Be sure you know your CV or application form in detail. Take a copy with you to the interview so you can refer to it. Nerves can affect how your brain works so having it to hand will help. If it is a competency based interview map the competencies against your experience so you have lots of examples to hand.

Get someone to give you some interview practice with the most common questions you will be asked. This will help you find out what works and what you may need to rethink.

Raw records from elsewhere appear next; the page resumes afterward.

Computed values

crystal; symmetry; functional; reflectance at 450 nm [%]; reflectance at 550 nm [%]; reflectance at 633 nm [%]; reflectance at 650 nm [%]
ScAuIn; P6_3/mmc; DFT (r2SCAN); 49; 56; 58; 58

Li1 Sb1 Se2 (R-3m, No. 166), neutral Sb vacancy defect, pure-element reservoirs, 28-atom supercell by TPSS → defect formation energy 1.76 eV
Mo3 S4 Te2, neutral Mo vacancy defect (next to 3 S and 3 Te) in a sheet, pure-element reservoirs, 27-atom supercell by LDA (remark: doubtful: it includes the strain energy of another functional's geometry) → defect formation energy 5.09 eV
S1 Se1 Ta1 (P3m1, No. 156), I-on-Se substitution (site 4 of 4), 1 out of 12 by LDA (remark: doubtful) → average DOS within approximately ±0.4 eV of the Fermi level 0.622 states/eV per atom
fcc elemental silver, (111) face, t_film = 16.8 Å by LDA → workfunction 4.93 eV [observed: work function 4.72 eV (fcc, (111) face, photoelectric measurement)]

## Bi₂TiCrO₈ (I4̄)
WC results
remark: doubtful
calculated electronic band gap: 1.0 eV

## Ba₂ZrSnO₆ (P4/mmm)
SevenNet-0 (machine-learned potential) results
mean atomic volume: 15 A^3/atom

## zirconium(IV) molybdate (P3̄m1), (0001)-plane biaxial strain: +1.5%, cell clamped out of plane
rSCAN results
calculated electronic band gap: 3.5 eV

## silver hydrogen difluoride (R3̄m)
DFT-PBEsol results
remark: doubtful
lattice parameter c: 14.05 angstrom

## Hf₃N₂ (R3m)
DFT-PBE results
a: 3.189 angstrom
lattice parameter c: 23.82 angstrom
crystallographic density Dx: 13.38 g/cm3
average nearest-neighbor distance: 2.253 angstrom
shortest N–neighbor distance in the first coordination shell: 2.237 angstrom
d_max from N to its first coordination shell: 2.315 angstrom

## Cd₂SiMoO₇ (Cm), -1% uniaxial strain parallel to [010]
MACE-MPA-0 (machine-learned potential) results
strain energy Es: 0.234 meV per atom
uniaxial normal stress (compression negative): -0.522 GPa

## Sn3SiGe4 (Amm2)
DFT (r2SCAN) results
remark: doubtful: the k-mesh, or the interpolation on it, may be too coarse
density of states N(E) averaged over approximately EF ± 0.2 eV: 0.062 states/eV per atom

## Sn2Ge2SeTe3 (Cm)
DFT (LDA) results
remark: doubtful
hole eff. mass (directional harmonic avg.): 0.241 m0

## Zr₃TiN₂ (Imma), chemically ordered, Imm2
DFT-PBE results
density of states N(E) averaged over approximately EF ± 0.4 eV: 0.532 states/eV per atom
energy relative to the Amm2 ordering: 5.085 meV per atom

## Hf₆TaB₇ (C2/m), lattice fixed to that of Hf₆TaC₇
RPBE results
calculated electronic band gap: 0.0 eV

## Mg₂SnSiN₄ (C2), pressurized to 12 GPa
DFT (r2SCAN) results
d_max from Mg to its first coordination shell: 2.056 angstrom
volumetric change: -6.375 %

## manganese disilicide (I4/mcm)
CHGNet 0.3.0 (machine-learned potential) results
remark: without LO-TO splitting
top zone-centre optical mode: 250 cm-1

## GaAlN₂ (R3̄m), ε_biax = +2% in the (0001) plane
DFT-PBEsol results
static dielectric constant ε0: 38

## CdHg₅Te₆ (C2), ε_biax = +3% in the (001) plane
GLLB-SC results
hole eff. mass (directional harmonic avg.): 0.734 m0

## TaNb₂P₃ (Fdd2)
DFT-PBE results
E_form: -1.0 eV/atom

## TiMoAl₄ (Amm2)
DFT-PBEsol results
mean atomic volume: 15 A^3/atom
First-principles data

Task: estimate the DFT-HSE06 result for La3Cu2Sn4 (C2/m) ((100) in-plane biaxial strain of -2%).
Answer: V/N 26 Å^3/atom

Prepare questions to take with you. Good ones to ask include the future direction of the business or future goals. It can show you have done your homework and are interested in the company.

Problem Questions

There are some questions that can cause interviewees real problems. But with some preparation they shouldn’t be a problem for you. Here we list a few of them with some ideas of how you could respond

  • Tell me about yourself?  This is often a first question to help you relax and give the interviewer a good starting point. But it can be a killer. If you are nervous you can ramble on or simply not know where to start. Practice this answer. Use the structure of your CV to give a short and punchy answer. You wouldn’t want to speak for more than about 3 minutes. The interviewer will pick up on things they want more detail on.
  • What are your weaknesses? The danger here is either to touch a nerve by choosing something crucial to the role or to say that you have none! A good answer is to choose something that is a development need but can also be perceived as a strength. An example is that you like to be organised and can get a little frustrated if things don’t go according to plan. You know you need to regroup but it is frustrating. Have your answer prepared. For a personal trainer it could be getting frustrated when someone cancels at the last minute.
  • If you were an animal what would you be? Always a tricky one. If you say rabbit then what you see as cute and fluffy an interviewer could see as weak and vulnerable! Think about this with regard to the role you are applying for. A dog, particularly certain breeds, can be a good answer, words like loyal, strong, fit and bright are good ones. Think also of a horse-again loyal, hardworking, and proud. Watch a lion, could be perceived as aggressive and predatory.

Common Questions

There are some questions which are so common you really must be prepared for them.

Competency based questions

If the interview is competency based then you will be asked to demonstrate where and when you have demonstrated a certain skill. So you may be asked questions like ‘Give me an example of where you have lead people’, Give me an example of an event you were responsible for planning’. Tell me of a time when you had to deal with conflict and assert your views’. The key here is to have examples to hand and be able to withstand probing of them.

  • What are your goals, where do you want to be 5 years’ time? This is a common one, where employers will want to see whether you are looking for a career or a job. This can have its pitfalls. Look too ambitious and the employer may not think you will hang around for long. Don’t mention any ambition and they may not think they can’t develop you.
  • Why do you want to work here? Pretty basic stuff to have up your sleeve. You need to show here that you will add value to the business over other candidates and you understand the business and its needs.
  • What salary are you seeking? Be aware of the salary that has been advertised. Talk honestly but be realistic.
  • What will you bring to this role? Here is your chance to sell yourself and you must take it. Be succinct but pack some punches, your competitors will!

Selection Centres

As well as an interview you may also be invited to an assessment or section centre. This is a way of an employer seeing the skills you say you have. This is usually a day where you will take part in a group exercise with other candidates, possibly a one to one, an interview and maybe some psychometric tests.

It is difficult to prepare for an assessment centre because you are working with other candidates and that dynamic can’t be predicted but there are a number of things you can do. Ask as much as you can about what will happen on the day and the skills that are being looked for. You will therefore know what to expect and be aware of the behaviours that your potential employer is looking for.

Overall, relax, be yourself, be aware that you are being observed.

Psychometric Tests

Many employers use this to ascertain your personality type and your preferences. This can be useful in their decision making. Again, these cannot really be prepared for as you cannot alter your personality to suit a particular test. Relax and be honest. Also, ask if you can have feedback following the test.